Brad Smith, President, Microsoft

“Privacy is not just a fundamental human right,” said Smith. “It is a foundational right.” With that right comes a need for data protection rules, and those rules, according to Smith, have developed in three ways:

  • The “first wave,” which stems from the 1970s with the growth of “notice and consent,” a standard legal and compliance practice that became increasingly abused over the course of the next two decades as a way of limiting corporate liability rather than protecting consumers. In Europe, measures to combat such abuses resulted in 1998’s Data Protection Directive.
  • The “second wave,” which emerged when the growth of the internet made personal data a valuable commodity companies could leverage for sales and marketing purposes, often transferring it cross-border (and without safety guards). Largely missed by European regulators under the original data protection directive over 20 years ago, these concerns have now been plugged by the launch last year of the EU’s General Data Protection Regulation (GDPR).
  • And the “third wave,” which Smith said is needed now—a little more than a year after GDPR’s implementation. This is where regulators work together—perhaps beginning at a local level first and then cooperating more widely—while technology companies engage more with governments and regulators and take a “smart approach” to regulation so technology is governed by law and products and services are effectively compliant at rollout.

He added that there should be more specific rules governing the use of some new technologies (though he did not specify which) and that aspects of data privacy law, competition law, and e-Commerce law need to be better aligned so tech companies have a clearer guide as to whether their practices, products, or services breach any rules.

Some of Smith’s views appear to be in sync with some of the EU’s data protection authorities.

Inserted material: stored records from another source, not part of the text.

* NiMg7O8 [P4/mmm], magnesium vacancy diffusion, ion charge: 2, path: the easiest that leads in all three directions: r2SCAN+U on a learned potential's paths activation energy for migration in all three dimensions 2.25 eV
* GaAlP2 [R3m], Al vacancy: HSE06 (3+/+) charge transition level above the VBM 0.69 eV, (3+/+) charge transition level below the CBM 1.57 eV, (2−/3−) charge transition level above the VBM 1.50 eV, (2−/3−) charge transition level below the CBM 0.76 eV
* Be2TeSe [I-42d], beryllium vacancy: r2SCAN with HSE06 band edges (remark: further charges may be stable) (−/2−) charge transition level above the VBM 1.44 eV, (−/2−) charge transition level below the CBM 1.52 eV
* Ag3Sn [I4/mmm], (101) surface, ending in half a plane of Sn over Ag: r2SCAN mean of the two principal surface stresses (tension positive) 0.9 N/m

DFT results

r2SCAN predicts that Mg2Zr3In3 in C222 (remark: doubtful: the cell and its end members may not have kept one structure) has a ΔE<sub>mix</sub> vs. I4/mmm MgZr<sub>3</sub> and I4/mmm MgIn<sub>3</sub> of -128.0 meV atom⁻¹.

Calculated properties

CrIr3 (space group P63/mmc), (0001) surface, 6.4 Å film / vdW-DF-C09 (remark: doubtful) / theoretical bandgap energy: 0.00 eV
TaPdZn2 (space group P4/mmm), (110) surface, 6.1 Å film / MS-PBEl / theoretical bandgap energy: 0.00 eV
NiSe2 (space group P-3m1) / HSE06+D3(BJ) / theoretical bandgap energy: 0.00 eV
Ti3RhPt2, slab cut parallel to the (110) plane, about 8 Å thick ({110} on the underlying tetragonal axes), with Pd for the outermost Pt / DFT-HSE06 / theoretical bandgap energy: 0.00 eV
LaTaO4 (space group I41/a), (101) surface, 9.7 Å film / rSCAN / theoretical bandgap energy: 4.76 eV
Sc5CN4 (space group I4/m) / DFT-HSE06 / theoretical bandgap energy: 0.00 eV
Ti3AlN (space group Cmcm) / DFT-HSE06 / theoretical bandgap energy: 0.00 eV
Cd2Zn3Se5 (space group I-4m2) / r2SCAN+D3(BJ)-ATM / theoretical bandgap energy: 1.35 eV
K2CaSn2S4 (space group C2/m), (010) face, 6.0 Å film / DFT-HSE06 / theoretical bandgap energy: 2.57 eV
Ba3Sr2Pt (space group Immm), (100) face, 8.8 Å film / DFT-HSE06 / theoretical bandgap energy: 0.00 eV
BaLa2Co (space group R3m), (11-20) face, 6.1 Å film / DFT-HSE06 / theoretical bandgap energy: 0.00 eV
Pt3Zn2 (space group P4/mmm), (110) face, 4.0 Å film / DFT-HSE06 / theoretical bandgap energy: 0.00 eV
MoNi2Al (space group P4/mmm), (110) surface, 3.8 Å film / DFT-PBEsol / theoretical bandgap energy: 0.00 eV
Hf2ZrS4Te2 (space group C2/m), free-standing 2D crystal, 1 layer / r2SCAN+SOC / theoretical bandgap energy: 0.23 eV
PbSnS2, slab cut parallel to the (10-10) plane, about 8 Å thick ({211} on the underlying cubic axes), with Sr for the outermost Pb / N12-SX / theoretical bandgap energy: 0.97 eV
BaIn2P2 (space group C2/m) / evGW0@r2SCAN / theoretical bandgap energy: 0.66 eV
La2PdCuGe2 (space group P-6m2), (11-20) face, 4.3 Å film / DFT-HSE06 / theoretical bandgap energy: 0.00 eV
YAu3 (space group Pmmn), (001) surface, 5.1 Å film / DFT-HSE06 / theoretical bandgap energy: 0.00 eV
Fe3Co2Ga (space group C2/m) / v2-sregTM / theoretical bandgap energy: 0.00 eV
AcLaS4 (space group Cm) / SCAN / theoretical bandgap energy: 2.39 eV
NaSnF2Cl (space group P21/m) / DFT-r2SCAN / theoretical bandgap energy: 3.89 eV
In5As4Sb (space group Imm2), (100) face, 6.6 Å film / HISS+SOC / theoretical bandgap energy: 1.05 eV
NaClF2 (space group R-3m), (10-10) face, 7.5 Å film / DFT-HSE06 / theoretical bandgap energy: 3.69 eV
NiV2S4 (space group C2/m), (010) face, 6.3 Å film / DFT-HSE06 / theoretical bandgap energy: 0.00 eV
RaSnF6 (space group R-3), (11-20) surface, 7.6 Å film / DFT-HSE06 / theoretical bandgap energy: 7.65 eV
FrKCl2 (space group R-3m), (11-20) face, 7.0 Å film / HSE12s+SOC / theoretical bandgap energy: 4.88 eV
TiRh5Zn2 (space group I4/mmm), (100) surface, 9.8 Å film / BEEF-vdW / theoretical bandgap energy: 0.00 eV
Ge4SeTe2S (space group Cm) / evGW@r2SCAN (remark: doubtful) / theoretical bandgap energy: 0.22 eV
Sc3Au4 (space group I4/mmm) / DFT-HSE06 / theoretical bandgap energy: 0.00 eV
Ruddlesden-Popper Sr2TiO4 (space group I4/mmm), (100) surface, 7.7 Å film / DFT-HSE06 / theoretical bandgap energy: 3.73 eV; vs experiment: bulk Sr2TiO4 (I4/mmm): band gap 3.52 eV (powder, 295 K, diffuse reflectance)
Fe3Pd4Ni (space group I4/mmm) / DFT-r2SCAN / theoretical bandgap energy: 0.00 eV
In2Ga6As2Bi3Sb3 (space group C2) / BLYP / theoretical bandgap energy: 0.00 eV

Elizabeth Denham, the United Kingdom’s information commissioner, told Compliance Week at the conference that punishing companies for data abuses with large fines “will not always be the most effective remedy.” Instead, she said she would prefer tech companies to use the Information Commissioner’s Office’s regulatory sandbox to test product safety or only rollout services when they know they are compliant.

During his speech, Smith did not address a recent update from the European Data Protection Supervisor that said preliminary results from an investigation into the compliance of contractual arrangements between EU institutions and Microsoft has revealed “serious concerns.” Launched in April, the investigation is still ongoing.